- [Problem statement]
According to the message about carmakers scrapping electric vehicles, how many of the cars does Marc Geller say he could sell himself in San Francisco alone?

- [Text under study]
- - -

Not true about the only electric car manufactured. The Nissan Altra seems
to be available. Lawrence Rhodes
----- Original Message -----
From: "Bruce EVangel Parmenter" <[EMAIL PROTECTED]>
To: <[EMAIL PROTECTED]>
Cc: <[EMAIL PROTECTED]>
Sent: Friday, October 11, 2002 11:32 PM
Subject: EVLN(Carmakers scrap EVs)
> EVLN(Carmakers scrap EVs)
> [The Internet Electric Vehicle List News. For Public EV
> informational purposes. Contact publication for reprint rights.]
> --- {EVangel}
> http://sfgate.com/cgi-bin/article.cgi?f=/c/a/2002/10/10/BA163801.DTL
> Pulling the plug
> Carmakers scrap electric vehicles
> Carl T. Hall, Chronicle Science Writer
> Thursday, October 10, 2002
>
> It used to be the car of the future. Then it became a
> has-been. Now it's a cause.
>
> So it goes in the start-stop-start-stop world of the all-
> electric, charge- and-go, battery-operated car -- the first
> Edsel of the new millennium.
>
> Nearly all the big carmakers, including Ford, GM and Honda,
> are scrapping their "EV" programs, saying there's just no
> market for cars that come with a leash.
>
> Now, the few people who have actually tried out the cars are
> staging protests to press their claim that these cars aren't
> the dogs their manufacturers say they are.
>
> Today, EV fanciers plan what may be San Francisco's first
> all-electric drive-in rally: protesters expect to climb out
> of a mini-flotilla of Ford Thinks, GM EV1s and Honda
> EV-Pluses to declare their love for vehicles nobody
> supposedly wants.
>
> "There are waiting lists for this car, and the reason is
> it's really a great car," said Marc Geller, 48, a freelance
> photographer who gets around in a Think. "It's maddening,
> it's absolutely maddening. Obviously, people want the damn
> car, and Ford keeps saying people don't want it. I could
> sell 5,000 of them myself in this city alone."
>
> A successful introduction of the electric car might have
> helped pave the way for wider acceptance of all sorts of
> low- or zero-emission vehicles. But to clean- car advocates,
> it seems the automakers have other goals in mind.
>
> Aficionados blame the electric car's failure not on any
> inherent problems with the technology or designs, or on any
> lack of enthusiasm among potential buyers. They blame it on
> a lack of enthusiasm among carmakers in love with the big
> profits they make on those honking big SUVs.

- - -

- [Available data]
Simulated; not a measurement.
{"formula": "BaPd3Si2", "space_group": "C2/m", "property": "relaxed structure and formation energy", "method": {"name": "r²SCAN", "program": "dft", "known_error": "On alloys and other crystals with few anions or none in our tests, it missed measured formation enthalpies by 0.05 eV per atom and volumes by 1.5% on average. Its competing phases and elements may have used any of our builds. Put on one zero, their energies agreed within 0.13 meV per atom in nine of ten, but about one magnetic run in fifty ended in another state."}, "notes": ["A learned potential took the relaxation's first steps, and DFT finished it. No distortion of lower symmetry was looked for, except any that an order of spins or orbitals brings, so the crystal may be unstable against one.", "The hull is built from a list of measured and predicted phases of these elements, in the same method. Most of those were relaxed by a learned potential and then loosely by DFT, which in a few left the potential's cell as it was.", "In our tests the cohesive energies of 22 transition metals missed by 0.4 eV per atom on average, and a compound carries its elements' errors in proportion.", "The states at the Fermi level are averaged over about 0.1 eV.", "A label such as Pd1 counts that element's sites, in the structure's order.", "The formation energy is relative to bcc Ba, fcc Pd (ferromagnetic in r²SCAN, unlike the real metal; the moments lower that metal by about 10 meV per Pd atom) and diamond Si.", "Our list of phases has no other structure of this formula, so none was compared."], "structure": {"cell": {"a": 15.189, "b": 4.162, "c": 7.806, "beta": 111.85}, "sites": [["Ba", "4i", 0.1671, 0, 0.0741], ["Pd", "4i", 0.0312, 0, 0.3374], ["Pd", "4i", 0.3207, 0, 0.5783], ["Pd", "4i", 0.4054, 0, 0.3255], ["Si", "4i", 0.1671, 0, 0.6111], ["Si", "4i", 0.4835, 0, 0.8336]], "relaxed_in": "r²SCAN", "before_relaxation": {"source": "a calculated one from the Alexandria database", "space_group": "C2/m", "cell": {"a": 15.315, "b": 4.203, "c": 7.847, "beta": 112.08}, "sites": [["Ba", "4i", 0.1657, 0, 0.0741], ["Pd", "4i", 0.0305, 0, 0.3381], ["Pd", "4i", 0.3203, 0, 0.5788], ["Pd", "4i", 0.4045, 0, 0.325], ["Si", "4i", 0.1673, 0, 0.6136], ["Si", "4i", 0.483, 0, 0.8326]]}}, "values": {"formation_energy_eV_per_atom": -0.694, "energy_above_hull_meV_per_atom": 60, "cohesive_energy_eV_per_atom": 4.64, "band_gap_eV": 0.0, "states_at_fermi_level_per_eV_per_atom": 0.43, "unenhanced_sommerfeld_coefficient_mJ_per_K2_per_mol_of_atoms": 1.01, "density_g_per_cm3": 7.44, "volume_Å3_per_atom": 19.09, "magnetic_order": "none", "dimensions_of_bonding": 3, "is_polar": false, "nearest_neighbours_Å": {"Pd–Si": 2.35, "Ba–Si": 3.36}, "neighbours": {"Ba": "7 Si at 3.36 to 3.61 Å, 8 Pd at 3.37 to 3.75 Å and 4 Ba (2 at 3.77 and 2 at 4.16 Å) [1 more Si at 4.19 Å]", "Pd1": "3 Si (1 at 2.35 and 2 at 2.44 Å), 7 Pd at 2.80 to 3.21 Å and 2 Ba at 3.41 and 3.49 Å [1 more Si at 3.18 Å]", "Pd2": "4 Si (1 at 2.44, 1 at 2.53 and 2 at 2.60 Å), 5 Pd (1 at 2.73, 2 at 2.91 and 2 at 2.95 Å) and 3 Ba (2 at 3.37 and 1 at 3.75 Å)", "Pd3": "3 Si (1 at 2.44 and 2 at 2.49 Å), 6 Pd at 2.73 to 3.21 Å and 3 Ba (1 at 3.42 and 2 at 3.57 Å)", "Si1": "6 Pd at 2.35 to 2.60 Å and 3 Ba (2 at 3.48 and 1 at 3.61 Å) [1 more Pd at 3.18 Å]", "Si2": "4 Pd (3 at 2.44 and 1 at 2.53 Å), 1 Si at 2.46 Å and 4 Ba (2 at 3.36 and 2 at 3.43 Å)"}, "lowest_mixture_of_other_formulas": [{"formula": "BaPd5Si3", "space_group": "Cmcm", "share_of_atoms": 0.75, "formation_energy_eV_per_atom": -0.736, "structure_is_from": "Alexandria"}, {"formula": "BaPdSi", "space_group": "P2_13", "share_of_atoms": 0.25, "formation_energy_eV_per_atom": -0.803, "structure_is_from": "the Materials Project"}], "energy_above_that_mixture_meV_per_atom": 60}, "notes_on_the_results": {"notes": ["No lower state came from starting with parallel spins."]}, "run_times": {"relaxation_and_ground_state": ["The learned potential PET-MAD, first guess at the structure, which DFT may not use (12 atoms): 18 s on 4 vCPUs (Intel Xeon).", "r²SCAN single point, 2 runs (12 atoms): 15 s (144 k-points, light settings) and 25 s (48 k-points, spin-polarised) on 4 vCPUs (AMD EPYC).", "r²SCAN single point, 3 runs (12 atoms): from 10 s to 13 s (both of those: 144 k-points, spin-polarised, light settings) on 16 vCPUs (AMD EPYC), summing to 35 s.", "r²SCAN relaxation (12 atoms, 200 k-points, 7 steps): 18 s on 16 vCPUs (AMD EPYC).", "r²SCAN single point with band energies (12 atoms, 200 k-points, bands at 282 k-points): 17 s on 16 vCPUs (AMD EPYC).", "Together these used 23 vCPU-minutes."]}}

- - -

- [Answer for the task]
5,000